I am using the language model ELMo - https://allennlp.org/elmo to represent my text data as a numerical vector. This vector will be used as training data for a simple sentiment analysis task.
In this case the data is not in english, so I downloaded a custom ELMo model from - https://github.com/HIT-SCIR/ELMoForManyLangs (i assume this behavs similar as the offical allennlp repo)
To convert a text document to an ELMo embedding the function sents2elmo
is used. The argument is a list of tokenized sentences if I understood the documentation correct.

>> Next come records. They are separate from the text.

formula & symmetry & system & functional & remark & result \\
\hline
4H-carborundum & - & defect pair of a P atom occupying a Si lattice site and an interstitial H atom (P(Si)–H(i)), at the h site of Si, total magnetic moment 0 μ_B for q = +2 and 1 μ_B for q = +1, metastable configuration for q = +2 & HISS & one charge is never the lowest (negative U); the pair isn't bound at some charges; such values missed their lab check & vertical defect-to-conduction-band transition energy, initial charge +1 3.29 eV; Eem for hole capture at q = +1 (vertical, if radiative) 0.39 eV \\
polar orthorhombic (Pca21) HfO2 with Gd on 6.25% of the cation sites and compensating vacancies on 1.56% of the O sites & - & stress-free, one quasi-random Hf30Gd2O63 cell, uniform polarization reversal through the tetragonal structure & GGA-PBEsol & the same calculation in r2SCAN+rVV10 missed its lab check; the tetragonal structure is distorted; real films switch at far lower fields & intrinsic coercive field from the maximum slope of the switching path, forward 15.6 MV/cm; backward-switching intrinsic Ec, from the steepest gradient of the energy–polarization path 11.4 MV/cm \\
monoclinic HfO2 & P21/c & Rh on Hf's site, in its lowest form at each charge & HSE & not checked against measurements & lowest principal value of the force dipole tensor at defect charge q = -1, Fermi level at the top of the valence band (positive when it dilates the crystal) -8.2 eV; middle of the three eigenvalues of the elastic dipole P, charge state q = -1, Fermi level pinned at the VBM, P > 0 for expansion -1.2 eV; maximum principal elastic dipole, charge -1, EF − E_VBM = 0 (positive for expansion) 4.9 eV \\
cleavage of the SiH3–vinyl bond upon electron attachment to the isolated molecule to give the SiH3⁻ anion and C2H3 & - & - & ωB97M-V//ωB97X-D3(BJ) & not checked against measurements & minimum energy thermochemically required for the reaction at 0 K 2.68 eV \\
bare (100) facet of MgO & - & reaction Mg* + SiF4(g) → [1 Si in Mg's place, with 2 F adsorbed]* + MgF2(g) at a top Mg atom (originally bonded to 5 O), surface unit cell of 1.41 nm² & ωB97M-V//r2SCAN+rVV10 & not checked against measurements & conversion reaction energy 2.36 eV \\
diamond cubic Si & Fd-3m & O on Si's site, charge +1, C2v symmetry & r²SCAN & - & O–Si separation averaged over 2 neighbours of the defect's oxygen atom (64-site supercell, single-k-point sampling) 1.712 Å; net integrated spin magnetization 1 μB \\
clean RuAl(110) slab & - & O atom (bonded to C, and to Al of the surface; accepting an H bond from O) of intact adsorbed acetylacetone (enol), adsorbate coverage of 1.00 per nm² & r2SCAN ΔSCF on r2SCAN+rVV10 geometries & not checked against measurements & core-level O 1s binding-energy shift (relative to O bonded to C in gaseous Hacac, after adding the adsorbate-free surface's work function) -1.52 eV; initial-state part of the O 1s shift (relative to O bonded to C in gaseous Hacac, after adding the adsorbate-free surface's work function) 1.08 eV; final-state (screening) part of the O 1s shift (relative to O bonded to C in gaseous Hacac, after adding the adsorbate-free surface's work function) -2.60 eV \\
N_O defect in a-Ga-Zn-O (Ga/Zn = 1/1) & - & on O site, pre-defect bond distances 1.89 Å to Ga and 1.94/1.97/2.05 Å to Zn, EC − EF = 0, w.r.t. ½N2 and ½O2 & DD-PBE0 & a learned potential made the glass; not checked against measurements, and a related check on crystals missed; a single hole may be bound too weakly; one site in one model & formation energy at charge 0 4.84 eV \\
reaction [Au(H2O)2]⁺ + C3H3N2⁻ ⇌ [Au(C3H4N2)(OH)] + H2O in water & - & ligand, in any protonation state: imidazole & ωB97M-V/C-PCM//B3LYP-D4 with no outer waters & the same calculation in ωB97M-V/SMD missed its lab check & log10 of the association constant at 25 °C 31.6 \\
bare Ru(0001) against amorphous Si3N4 having 4.3 NH2 and 4.3 NH sites per nm² & - & initial uptake of bis(ethylcyclopentadienyl)ruthenium after the inhibitor trimethoxy(propyl)silane (100 Pa; a layer with a one-molecule gap in each cell wherever it stays), precursor gas at 10 Pa & transition-state theory on r2SCAN+rVV10 (no better than guessing on published processes) & this method missed its lab check on sticking probabilities; first steps on ideal surfaces, not a film's selectivity; one patch of a glass that a learned potential made; the slab has a lower form; this approach missed its lab check on selectivity; uptake on Si3N4 is rough & base-10 logarithm of the uptake rate on Ru(0001) relative to Si3N4 at 150 °C 24.2; base-10 logarithm of the uptake rate on Ru(0001) relative to Si3N4 at 250 °C 20.6; base-10 logarithm of the uptake rate on Ru(0001) relative to Si3N4 at 350 °C 18.1 \\
Pb-alloyed RP Sr2TiO4 (4 Sr → Pb per 4 f.u.) & - & most stable configuration found, cell and ions fully relaxed, P21/m symmetry & r2SCAN+rVV10 & not checked against measurements & largest O displacement magnitude u_max from ideal positions 0.65 Å \\
β-trisilicon tetranitride & - & Y atom occupying a Si lattice site (YSi), spin state with total moment 2 μB for defect charge +1 and 1 μB for defect charge 0 & r2SCAN + one-dimensional multiphonon theory with HSE06 coupling & it has rearranged away from the named sites; one charge would lose its carrier to a band; such values missed their lab check badly, and real capture can be far faster & direct multiphonon-emission cross section for valence-band hole capture at room temperature, q = 0 3.2e-19 cm² \\
α-quartz silicon(IV) oxide & - & F atom occupying an O lattice site (FO), spin state with total moment 0 μB for defect charge +1 and 1 μB for defect charge 0 & HISS & one charge is never the lowest (negative U); such values missed their lab check & vertical defect-to-conduction-band transition energy, initial charge 0 6.11 eV; Eem for hole capture at q = 0 (vertical, if radiative) 2.86 eV \\
theta-aluminium oxide & C2/m & interstitial H atom (H(i)), Q = 0, S = 1/2, point group ~Cs & PBEsol on HSE06 geometries & this charge is never the stable one & total net spin on aluminum atoms 0.09 electrons; total net spin on hydrogen atoms 0.50 electrons; total net spin on oxygen atoms 0.41 electrons \\
an isolated pair of neutral Co and Cd atoms & - & lowest electronic state found, classical scattering by the repulsive part of the potential, Cd striking Co at rest, by laboratory energy & scalar-relativistic r2SCAN & not checked against measurements & cross-section for nuclear stopping at an energy of 291 eV 563 eV Å²; cross-section for nuclear stopping at an energy of 872 eV 1040 eV Å²; cross-section for nuclear stopping at an energy of 2907 eV 1870 eV Å²; cross-section for nuclear stopping at an energy of 8722 eV 3050 eV Å² \\
the gas-phase dissociative electron attachment e⁻ + InMe3(PMe3) → InMe3⁻ + PMe3 & - & - & B2GP-PLYP-D3(BJ)//ωB97X-D3(BJ) & not checked against measurements & minimum energy thermochemically required for the reaction at 0 K 0.61 eV \\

So one sample in my training data could be embedded as following:
from elmoformanylangs import Embedder
embedder = Embedder('custom_language')
embeddings = embedder.sents2elmo([['hello', 'world', 'how', 'are', 'you', '?'],
['am', 'great', 'thanks', '!']])
This will return a list of two numpy arrays, one for each sentence, and each token in the sentence will be represented as one vector of size 1024. And since the default parameter of sents2elmo(output_layer)
is -1, this vector represents the average of the 3 internal layers in the language model.
How can the embeddings be represented as a 1D array? Shall I just average all the word vectors for one sentence. And then average all the sentence vectors?
sentence_1 = np.mean(embeddings[0], axis=0)
sentence_2 = np.mean(embeddings[1], axis=0)
document = np.mean([sentence_1, sentence_2], axis=0)
Does this approach destroy any information? If so, are there other ways of doing this?
Thanks!